One of the incredible things about my NDSR residency is that it requires me to spend 20% of my time working on professional development. This allows me to devote quite a bit of time to learning skills and working on things of interest that would otherwise be outside the scope of my project. (For people who are considering applying to future NDSR cohorts, I can’t emphasize enough how great it is to have the equivalent of one day a week to focus your attention on growth in areas of your choosing).
A great way to spend some of this time was suggested to me through some personal audio projects I am working on. I realized that, A: I wanted a tool that would allow me a range of signal monitoring capabilities while digitizing audio. B: I didn’t feel like paying for it. Solution: Try to build one myself!
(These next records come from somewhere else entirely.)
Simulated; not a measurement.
{"formula": "Ni5Cu2Zn2", "space_group": "P-1", "property": "magnetocrystalline anisotropy and orbital moments", "method": {"name": "r²SCAN with spin–orbit coupling, by second variation with a local stand-in for r²SCAN's exchange–correlation kernel in the spins' response", "program": "dft", "known_error": "On 20 ferromagnetic metals in our tests, given their measured structures and orders, it had the measured easy direction for 15 and the anisotropy constant within a factor of two for 10, but another order can reverse its sign."}, "notes": ["Orbital moments are means over a site's atoms, within atomic spheres, in second variation, and positive where parallel to the atom's spin.", "The finest k-mesh has 3,600 points, with 66 empty bands and a smearing of 0.1 eV.", "The anisotropy is for 0 K, and includes the dipolar energy. We haven't tested the orbital moments against measurements.", "An element's sites are numbered as they come in the structure."], "caution": "Some of these results are doubtful; see the notes after them.", "values": {"anisotropy_constant_MJ_per_m3": 0.25, "anisotropy_energy_meV_per_magnetic_atom": 0.04, "easy_axis": "[0.18 0.96 1]", "hard_axis": "[1 0.33 0.09]", "direction_is_clear_of_the_k_point_error": true, "spin_magnetisation_T": 0.17, "orbital_moments_μB": {"spins along [0.18 0.96 1]": {"Ni1": 0.011, "Ni2": 0.034, "Ni3": 0.034}, "spins along [0.26 1 −0.16]": {"Ni1": 0.007, "Ni2": 0.033, "Ni3": 0.029}}}, "structure": {"cell": {"a": 4.346, "b": 4.352, "c": 6.606, "alpha": 109.26, "beta": 89.8, "gamma": 119.78}, "sites": [["Ni", "1a", 0, 0, 0], ["Ni", "2i", 0.1114, 0.5549, 0.3349], ["Ni", "2i", 0.214, 0.1029, 0.6643], ["Cu", "2i", 0.4453, 0.2243, 0.3367], ["Zn", "2i", 0.3319, 0.6638, 0.0005]], "relaxed_in": "r²SCAN", "starting_structure": "a calculated one from the Alexandria database"}, "ground_state": {"method": "r²SCAN", "program": "dft", "energy_above_hull_meV_per_atom": 65, "magnetic_order": "ferromagnetic", "kind_of_order_is_decided_in_this_method": false}, "notes_on_the_results": {"notes": ["Spin–orbit coupling is added to the collinear state by second variation. In r²SCAN the spin moments within atomic spheres are Ni1 0.18, Ni2 0.36, Ni3 0.39 μB.", "The easiest direction is [0.18 0.96 1]. Spins along [0.26 1 −0.16] cost 0.0399 meV per magnetic atom more, and along [1 0.33 0.09], the hardest, 0.0754. The barrier between the first two is K = 0.255 MJ/m³, to within about 0.030 from the k-points and their smearing.", "In meV per magnetic atom, the energy along [0.26 1 −0.16] less that along [0.18 0.96 1] is made of +0.040 from spin–orbit coupling in second variation and +0.000 from the dipolar fields of every atom's moment (without a sample's shape). Half the change in each element's spin–orbit energy is Ni +0.044, Cu −0.004, Zn −0.001. That splits what two elements cause together equally between them, and would add up to the first part if second order were exact.", "The anisotropy field 2|K|/M would be 3.72 T and the hardness 3.28, but no field, magnetic hardness or energy product is given as a value where μ₀M is under 0.2 T.", "The DFT code's own check of how the spins respond is poor here, so second variation may be far off a self-consistent result.", "The remaining notes are on the crystal's structure and ground state.", "Another structure of this formula, one from Alexandria in space group C2/m, lies 19 meV per atom below the crystal.", "The magnetic order is undecided, since the lowest states are too close to rank with confidence. DFT often gives a metal weak moments that the real one lacks, so this one's may not be real."]}, "run_times": {"this_property": ["r²SCAN single point with force-theorem magnetic anisotropy, 2 runs (9 atoms, 450 k-points, spin-polarised): 57 s and 12 min (3,600-point k-mesh for the non-self-consistent bands) on 16 vCPUs.", "pymatgen, Ewald sums of magnetic dipoles: 1 s on 4 vCPUs (AMD EPYC).", "Together these used 3.3 vCPU-hours."]}}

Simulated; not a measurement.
{"formula": "Ag5BiTe6", "space_group": "C2/m", "property": "electric field gradients and quadrupole couplings", "method": {"name": "r²SCAN+rVV10", "program": "dft", "known_error": "In our tests on 74 crystals, 83 quadrupole couplings of various elements lay typically 10% from the measured ones, and within 25% four times in five, though small ones can be far off."}, "notes": ["The gradients are for atoms at rest. Vzz is the tensor's principal value of largest size. A coupling is the size of eQVzz/h, for the isotope's tabulated quadrupole moment Q (Stone, IAEA, INDC(NDS)-0833, 2021, and for Bi arXiv:2503.19488). A site's number counts its element's sites in the structure's order. The gradients are calculated with harder PAW data than usual, which can change the gradients at elements other than Bi by about a tenth.", "Spin–orbit coupling is left out, which can move the gradients at and beside Bi and Te. In our tests it moved some heavy elements' by next to nothing, and Bi's in Bi₂Se₃ by over half."], "caution": "Some of these results are doubtful; see the notes after them.", "values": {"sites": {"Ag1": {"Vzz_1e21_V_per_m2": -1.4, "asymmetry": 0.87}, "Ag2": {"Vzz_1e21_V_per_m2": -0.81, "asymmetry": 0.01}, "Ag3": {"Vzz_1e21_V_per_m2": 1.5, "asymmetry": 0.05}, "Bi": {"Vzz_1e21_V_per_m2": 3.42, "asymmetry": 1.0, "isotope": "209Bi", "quadrupole_coupling_size_MHz": 34.9, "highest_NQR_line_MHz": 5.31}, "Te1": {"Vzz_1e21_V_per_m2": -4.69, "asymmetry": 0.9}, "Te2": {"Vzz_1e21_V_per_m2": 5.98, "asymmetry": 0.23}}}, "structure": {"cell": {"a": 7.228, "b": 12.516, "c": 7.244, "beta": 109.66}, "sites": [["Ag", "2a", 0, 0, 0], ["Ag", "4g", 0, 0.3446, 0], ["Ag", "4h", 0, 0.1694, 0.5], ["Bi", "2d", 0, 0.5, 0.5], ["Te", "4i", 0.2301, 0, 0.7487], ["Te", "8j", 0.2551, 0.3254, 0.7634]], "relaxed_in": "r²SCAN+rVV10", "starting_structure": "a calculated one from the Alexandria database"}, "ground_state": {"method": "r²SCAN+rVV10", "program": "dft", "energy_above_hull_meV_per_atom": 47, "magnetic_order": "none"}, "notes_on_the_results": {"notes": ["At Bi, a coarser mesh of k-points changes the gradient by 23%.", "By Löwdin's projections, Bi's p orbital along the axis of Vzz holds 0.88 electrons, and the two across it 0.90 each on average. These counts move charge from anions to cations, so they compare only between sites with like neighbours, and to about 0.03 electron. In our tests an imbalance of under 0.2 electron followed the gradient poorly.", "At Ag1, Ag2, Ag3, Te1 and Te2, a coarser mesh of k-points may change the gradient by up to a quarter, or by 0.04 × 10²¹ V/m² where it is small.", "Where the asymmetry is near 1, Vzz's sign and axis say little."]}, "run_times": {"this_property": ["r²SCAN+rVV10 single point with electric field gradients, 2 runs (12 atoms, 800 eV cutoff): 51 s (288 k-points) and 89 s (600 k-points) on 16 vCPUs (Intel Xeon).", "r²SCAN+rVV10 single point (12 atoms, 288 k-points): 41 s on 16 vCPUs (Intel Xeon).", "Together these used 48 vCPU-minutes."]}}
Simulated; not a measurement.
{"film": "TiSi2", "face": "C54-TiSi₂(111)", "precursor": "Ti(CH3)Cl3", "co_reactants": ["Si2H6"], "about": "A calculated cycle of thermal atomic layer deposition (ALD), in growth on one face of the film itself, so it says nothing of nucleation on another material. Its values are calculated, and use a measurement only where they say so. The precursor and the process may never have been tried, and volatility wasn't calculated. * marks an adsorbed species, (g) a gas and (s) a solid. Formulas show which atoms are joined, and no multiple bonds.", "caveat": "In rev-vdW-DF2's tests of this slab with Cl, CO and an adatom, a finer k-mesh than the energies' moved an energy of adsorption by up to 0.01 eV (1.1%), a wider cell (where the site was the same) by 0.006 eV (0.5%), and more held layers by 0.04 eV (3.5%), where the percentages are of those energies' mean size. The film is taken to be this form of the crystal, though it may grow in another, or be amorphous.", "series": ["Thermal ALD on C54-TiSi₂(111) with Si2H6, in which the metal's precursor changes", "Thermal ALD on C54-TiSi₂(111) from Ti(CH3)Cl3, in which the co-reactant changes", "Thermal ALD from Ti(CH3)Cl3 and Si2H6, in which the film or its face changes"], "conditions": "Ti(CH3)Cl3 at 10 Pa for 2 s, then Si2H6 at 100 Pa for 10 s, each followed by 5 s in vacuum.", "method": {"slab": "The slab was cut from the crystal at rev-vdW-DF2's lattice (a = 4.805, b = 8.267, c = 8.541 Å), and is 6.9 Å thick, with its lowest 42% of atoms held and Si outermost. In rev-vdW-DF2 it had the lowest surface energy of 26 endings of 9 low-index faces that aren't polar, each in its smallest cell, at chemical potentials midway between those of the film's equilibria with its two neighbouring solids.", "dft": "Plane-wave PAW DFT in our DFT code. Each adsorbed fragment and each step was calculated alone on a slab about 11 to 14 Å wide. Learned potentials proposed poses and paths, and rev-vdW-DF2 gave the structures and the adsorbates' harmonic vibrations. r²SCAN+rVV10, optB88-vdW and RPBE are single points on those. optB88-vdW is close kin to rev-vdW-DF2, so their agreement shows little. RPBE has no dispersion, and can leave a molecule unbound on those structures, which acts as a false barrier to its landing, so its kinetics means little for bulky precursors.", "network": "The steps were listed by rule: the loss of each ligand, the scissions of small fragments, chosen transfers of H and of ligands, and the ways to volatile products. A step outside that list may be faster. A metal complex or silane that any of our cycles doses is taken only in the pose in which it lands, even where a step makes it on the face. Some have a form that is lower by 0.2 to about 2 eV, so such a step can be far too slow.", "rates": "Harmonic transition-state theory, on the adsorbates' own modes less a saddle's lowest, with those under 50 cm⁻¹ raised to that, and ideal gases with their full entropy. There's no tunnelling, and equivalent paths count once. Diffusion and a molecule's landing in its adsorbed state are assumed to have no barrier. An atom joins or leaves a solid, with no barrier, as a bare adatom. On a flat face a lone one usually lies well above the solid, so the last ligand may leave more easily at a real step or island. A metal atom can also do so with one of the face's O, as at a kink, and in a further run with one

As I was familiar with using vrecord for video digitization, I decided to build a tool called ‘audiorecorder’ that followed the same approach- namely using a shell script to pipe data between FFmpeg and ffplay. This allows capturing data in high quality, while simultaneously visualizing it. In looking at the filters available through FFmpeg, I decided to build an interface that would allow monitoring of peak levels, spectrum and phase. This seemed doable and would give me pretty much everything I would need for both deck calibration and QC while digitizing. The layout I settled on looks like:
I also wanted audiorecorder to support embedding BWF metadata and to bypass any requirement for opening the file in a traditional DAW for trimming of silence. After quite a bit of experimentation, I have hit upon a series of looped functions using FFmpeg that allow for files to be manually trimmed both at the start and at the end, with the option for auto silence detect at the start. Being able to do this type of manipulation makes it possible to embed BWF metadata without worrying about having to re-embed in an edited file.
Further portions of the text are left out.